◆ What to produce: Of the material below, only the lines from the line containing "According to DFT-PBE, orthorhombic GaB3Sb4" down to the line containing "According to DFT-HSE06, a" belong in the answer, written out exactly.

◆ Supplied material:
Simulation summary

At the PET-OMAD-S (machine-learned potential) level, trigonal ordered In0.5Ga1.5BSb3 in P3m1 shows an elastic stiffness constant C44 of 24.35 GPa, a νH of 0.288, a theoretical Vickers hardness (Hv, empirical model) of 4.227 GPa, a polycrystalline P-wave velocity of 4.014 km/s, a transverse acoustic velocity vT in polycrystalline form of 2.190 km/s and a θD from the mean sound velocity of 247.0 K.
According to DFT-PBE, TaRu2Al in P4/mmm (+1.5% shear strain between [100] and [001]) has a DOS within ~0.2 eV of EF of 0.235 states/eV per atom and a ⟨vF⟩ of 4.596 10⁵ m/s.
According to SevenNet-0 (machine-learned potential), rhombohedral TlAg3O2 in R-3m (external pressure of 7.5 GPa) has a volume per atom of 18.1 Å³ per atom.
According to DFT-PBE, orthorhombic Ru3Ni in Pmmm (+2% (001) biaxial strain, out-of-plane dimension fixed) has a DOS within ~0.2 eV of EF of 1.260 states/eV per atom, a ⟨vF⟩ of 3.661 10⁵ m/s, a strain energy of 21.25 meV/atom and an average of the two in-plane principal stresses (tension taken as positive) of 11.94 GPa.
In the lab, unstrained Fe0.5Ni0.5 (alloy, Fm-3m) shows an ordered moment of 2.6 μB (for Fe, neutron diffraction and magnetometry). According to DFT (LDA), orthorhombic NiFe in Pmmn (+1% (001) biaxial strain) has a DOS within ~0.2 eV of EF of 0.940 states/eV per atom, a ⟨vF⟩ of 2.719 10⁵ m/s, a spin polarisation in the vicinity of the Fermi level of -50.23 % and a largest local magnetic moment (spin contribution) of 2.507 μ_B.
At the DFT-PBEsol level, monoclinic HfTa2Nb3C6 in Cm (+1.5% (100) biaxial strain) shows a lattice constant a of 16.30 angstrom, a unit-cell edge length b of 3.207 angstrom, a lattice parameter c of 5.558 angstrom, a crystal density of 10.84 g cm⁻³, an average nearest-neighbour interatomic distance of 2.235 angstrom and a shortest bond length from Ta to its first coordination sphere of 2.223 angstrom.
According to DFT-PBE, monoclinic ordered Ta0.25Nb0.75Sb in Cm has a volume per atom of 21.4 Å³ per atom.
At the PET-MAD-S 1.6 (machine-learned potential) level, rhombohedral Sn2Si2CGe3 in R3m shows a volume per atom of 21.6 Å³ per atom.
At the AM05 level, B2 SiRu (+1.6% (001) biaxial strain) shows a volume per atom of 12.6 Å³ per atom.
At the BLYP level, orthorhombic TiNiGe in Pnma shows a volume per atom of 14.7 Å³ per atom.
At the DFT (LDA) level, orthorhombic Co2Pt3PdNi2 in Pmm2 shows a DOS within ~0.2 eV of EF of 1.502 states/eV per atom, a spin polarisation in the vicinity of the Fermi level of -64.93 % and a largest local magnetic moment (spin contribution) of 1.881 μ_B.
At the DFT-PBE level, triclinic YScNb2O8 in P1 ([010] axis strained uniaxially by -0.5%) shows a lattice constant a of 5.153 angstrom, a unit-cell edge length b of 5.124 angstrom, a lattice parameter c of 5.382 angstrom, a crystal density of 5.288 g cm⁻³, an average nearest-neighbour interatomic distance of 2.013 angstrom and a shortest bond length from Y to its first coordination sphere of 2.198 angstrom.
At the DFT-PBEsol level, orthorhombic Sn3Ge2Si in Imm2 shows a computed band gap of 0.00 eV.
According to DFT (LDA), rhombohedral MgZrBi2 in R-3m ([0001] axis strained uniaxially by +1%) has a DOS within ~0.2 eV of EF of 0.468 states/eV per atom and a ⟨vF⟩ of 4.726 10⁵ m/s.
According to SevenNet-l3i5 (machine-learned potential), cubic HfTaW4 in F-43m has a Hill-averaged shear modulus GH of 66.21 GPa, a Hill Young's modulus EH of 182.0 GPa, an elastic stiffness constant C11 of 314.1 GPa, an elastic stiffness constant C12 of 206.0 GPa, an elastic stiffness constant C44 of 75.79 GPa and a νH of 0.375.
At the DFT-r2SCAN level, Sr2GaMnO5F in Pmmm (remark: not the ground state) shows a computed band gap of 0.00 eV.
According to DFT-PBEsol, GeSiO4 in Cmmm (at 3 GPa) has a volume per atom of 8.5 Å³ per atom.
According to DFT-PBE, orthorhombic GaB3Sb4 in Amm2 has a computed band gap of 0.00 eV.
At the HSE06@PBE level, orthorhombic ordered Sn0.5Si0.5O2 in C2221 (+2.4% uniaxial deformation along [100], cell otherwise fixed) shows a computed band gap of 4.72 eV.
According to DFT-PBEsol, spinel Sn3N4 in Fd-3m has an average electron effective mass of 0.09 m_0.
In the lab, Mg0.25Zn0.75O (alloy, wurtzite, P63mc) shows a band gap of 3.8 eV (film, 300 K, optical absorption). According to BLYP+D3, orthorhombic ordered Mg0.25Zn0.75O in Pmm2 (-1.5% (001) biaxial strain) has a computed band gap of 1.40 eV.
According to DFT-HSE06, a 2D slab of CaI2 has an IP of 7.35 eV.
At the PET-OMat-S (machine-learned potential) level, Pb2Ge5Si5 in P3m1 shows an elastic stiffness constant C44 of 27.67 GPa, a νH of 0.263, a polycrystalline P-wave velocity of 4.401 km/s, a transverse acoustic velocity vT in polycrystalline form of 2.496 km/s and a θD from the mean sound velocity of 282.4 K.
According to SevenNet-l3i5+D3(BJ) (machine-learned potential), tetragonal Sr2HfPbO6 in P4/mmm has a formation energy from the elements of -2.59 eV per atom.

◆ Result for this exercise:
According to DFT-PBE, orthorhombic GaB3Sb4 in Amm2 has a computed band gap of 0.00 eV.
At the HSE06@PBE level, orthorhombic ordered Sn0.5Si0.5O2 in C2221 (+2.4% uniaxial deformation along [100], cell otherwise fixed) shows a computed band gap of 4.72 eV.
According to DFT-PBEsol, spinel Sn3N4 in Fd-3m has an average electron effective mass of 0.09 m_0.
In the lab, Mg0.25Zn0.75O (alloy, wurtzite, P63mc) shows a band gap of 3.8 eV (film, 300 K, optical absorption). According to BLYP+D3, orthorhombic ordered Mg0.25Zn0.75O in Pmm2 (-1.5% (001) biaxial strain) has a computed band gap of 1.40 eV.
According to DFT-HSE06, a 2D slab of CaI2 has an IP of 7.35 eV.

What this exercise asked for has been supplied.